Features or functions are tested against requirements mentioned in the Functional Requirement Specification (FRS) documents.
In simple words, automation testing is a software technique used to test and compare the actual outcome with the anticipated outcome. This can be accomplished by writing test scripts or deploying any automation testing tool. Test automation is utilized to automate repetitive tasks and other testing tasks which are hard to perform manually.
Stress testing, performance testing, and load testing are all different names for a set of types of automated testing where you utilize a load testing tool to simulate load by lots of users (known as VUs in the parlance or virtual users) on an application being tested. The main difference is what the objectives are:
- Performance testing/ engineering testing: you put a varying number of users as load, re-engineer the application, and measure performance to improve response times.
- Stress testing: You put an increasing number of users as load and see where it fails.
- Load testing: For this mechanism, you put the expected number of users against the application and see if it works well.
Generally, the purpose of test coverage varies based on the level at which tests are carried out. It also varies with the type of software being tested. Moreover, test coverage metrics for mobile phones differ from website testing. Some test coverage types include:
- Risk coverage: Each product requirement document mentions the risks linked to the project and how to mitigate them. They are addressed in this phase of test coverage. Nonetheless, this stage can’t predict or manage certain risks like changes in market conditions. For instance, while developing a company’s website, server infrastructure should be set up to ensure high-speed page access. Based on where the website is accessed, the closest server should be chosen for loading the website.

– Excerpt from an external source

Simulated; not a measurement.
{"formula": "Si2ON2", "space_group": "Cmc2_1", "property": "effective masses", "method": {"name": "r²SCAN without spin–orbit coupling or phonons, as the bare bands' conductivity masses, averaged over each edge's carriers at 300 K", "program": "The DFT code and BoltzTraP2 26.3.1", "known_error": "In our tests against HSE06 with spin–orbit coupling, r²SCAN's mean masses were 8% off for the electrons of 12 semiconductors and 13% off for the holes of nine, which were mostly too light."}, "notes": ["A carrier's mass is the harmonic mean over directions.", "The distance to the next band is the least at one k-point, among the states within 0.1 eV of the edge.", "The remaining notes are on the crystal's structure and ground state.", "The gap in r²SCAN is typically 20 to 30% too narrow, by our tests."], "structure": {"cell": {"a": 8.885, "b": 5.502, "c": 4.856}, "sites": [["Si", "8b", 0.1768, 0.1506, 0], ["O", "4a", 0, 0.2108, 0.0513], ["N", "8b", 0.2183, 0.1241, 0.6552]], "relaxed_in": "r²SCAN", "starting_structure": "a measured one from the Crystallography Open Database"}, "values": {"electron_mass_mₑ": 0.47, "electron_masses_by_direction_mₑ": {"along a": 0.44, "along c": 0.47, "along b": 0.5}, "electron_density_of_states_mass_mₑ": 0.46, "effective_density_of_conduction_states_at_300_K_per_cm3": 7.9e+18, "conduction_bottom_at": "Γ", "distance_to_the_next_conduction_band_eV": 1.33, "hole_mass_mₑ": 2.9, "hole_masses_by_direction_mₑ": {"along b": 2.2, "along a": 2.6, "along c": 5.7}, "hole_density_of_states_mass_mₑ": 2.9, "effective_density_of_valence_states_at_300_K_per_cm3": 1.3e+20, "valence_top_at": "Γ", "distance_to_the_next_valence_band_eV": 0.37}, "ground_state": {"method": "r²SCAN", "program": "dft", "energy_above_hull_meV_per_atom": 0, "magnetic_order": "none"}, "run_times": {"this_property": ["r²SCAN single point with band energies, 4 runs (10 atoms, 72 k-points): from 5 s (bands at 4 k-points) to 19 s (bands at 145 k-points) on 4 vCPUs, summing to 60 s.", "r²SCAN single point with band energies, 2 runs (10 atoms, 72 k-points, bands at 320 k-points): 13 to 14 s each on 16 vCPUs (AMD EPYC).", "BoltzTraP2, band interpolation and Boltzmann transport (10 atoms, 3 bands, 319 irreducible k-points): 19 s on 4 vCPUs (Intel Xeon).", "Together these used 12 vCPU-minutes."]}}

If not, the user will get a low speed, and their experience will be sub-par. This needs to be tested.
- Features coverage: Generally, test cases are developed to implement maximum coverage of product features. For instance, to test a phone dialer application, the tester must ensure that the number being dialed is of proper length. For example, if the number is American, it should have ten digits. Otherwise, an error will occur. All mandatory and optional features should be tested according to priorities set by the product team.

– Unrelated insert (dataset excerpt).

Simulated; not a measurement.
{"formula": "Ba5Au2O2", "space_group": "C2/m", "property": "Bader charges", "method": {"name": "r²SCAN+rVV10, with Bader's analysis of the density", "program": "our DFT code", "known_error": "In our tests on over 100 crystals, our DFT code's and VASP's mean charges of an element differed by 0.01 e in the median, and by about 0.3 e at most, in perchlorates, where our DFT code's match a calculation with all the electrons."}, "notes": ["Sites are numbered by element in the order of the structure's list, and are given only where an element's atoms differ by 0.05 e or more.", "A Bader charge is not an oxidation state: in a salt it's usually smaller, and in an alloy it also counts how the atoms share the space.", "Our own script averages the atoms' charges, and gives any maximum of the density on a bond between two like atoms of a non-metal or metalloid to those atoms.", "Electrons between the atoms, as in an electride, count as an atom's unless the density has a maximum there.", "The values leave out spin–orbit coupling."], "structure": {"cell": {"a": 13.892, "b": 5.538, "c": 7.745, "beta": 111.21}, "sites": [["Ba", "2a", 0, 0, 0], ["Ba", "4i", 0.1503, 0, 0.5519], ["Ba", "4i", 0.3406, 0, 0.1114], ["Au", "4i", 0.3995, 0, 0.7115], ["O", "4i", 0.1554, 0, 0.8753]], "relaxed_in": "r²SCAN+rVV10", "starting_structure": "a calculated one from the Alexandria database"}, "values": {"mean_charges_e": {"Ba": 1.22, "Au": -1.57, "O": -1.47}, "charges_of_unlike_sites_e": {"Ba1": 1.27, "Ba2": 1.11, "Ba3": 1.3}, "mean_basin_volumes_Å3": {"Ba": 30.0, "Au": 46.3, "O": 17.7}}, "ground_state": {"method": "r²SCAN+rVV10", "program": "our DFT code", "energy_above_hull_meV_per_atom": 83, "magnetic_order": "none"}, "run_times": {"this_property": ["Our DFT code, r²SCAN+rVV10 single point with Bader charges (9 atoms, 360 k-points): 16 s on 16 vCPUs (AMD EPYC)."]}}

- Requirements coverage: Tests are defined to offer maximum coverage of the product requirements as mentioned in requirement documents. For instance, to test a pre-installed SMS application, the tester should ensure that the default language is set according to location. This means if the mobile is being deployed in a country where English is not widely used like Japan, the default SMS language should be Japanese.
Code Testing Tools
The following tools will help to organize an end to end cycle:
- Zephyr Scale
Benefits of Testing Coverage
- Test coverage reports on parts of the code base that necessary test cases haven’t covered.
- It assists in detecting the areas of test cases that are useless for the current software project. Such cases are reported and can be eliminated to make the code lighter.
- It assists developers in creating additional test cases as required. These additional test cases help ensure that test coverage is maximum.
- It is helpful in preventing defect leakage.
Understanding code coverage tools and test coverage are vital for software engineers and architects. These concepts can help clean, strengthen and refine code so that the resulting software is the highest possible quality. QAs and developers can create result-driven, sophisticated codes by implementing code coverage tools.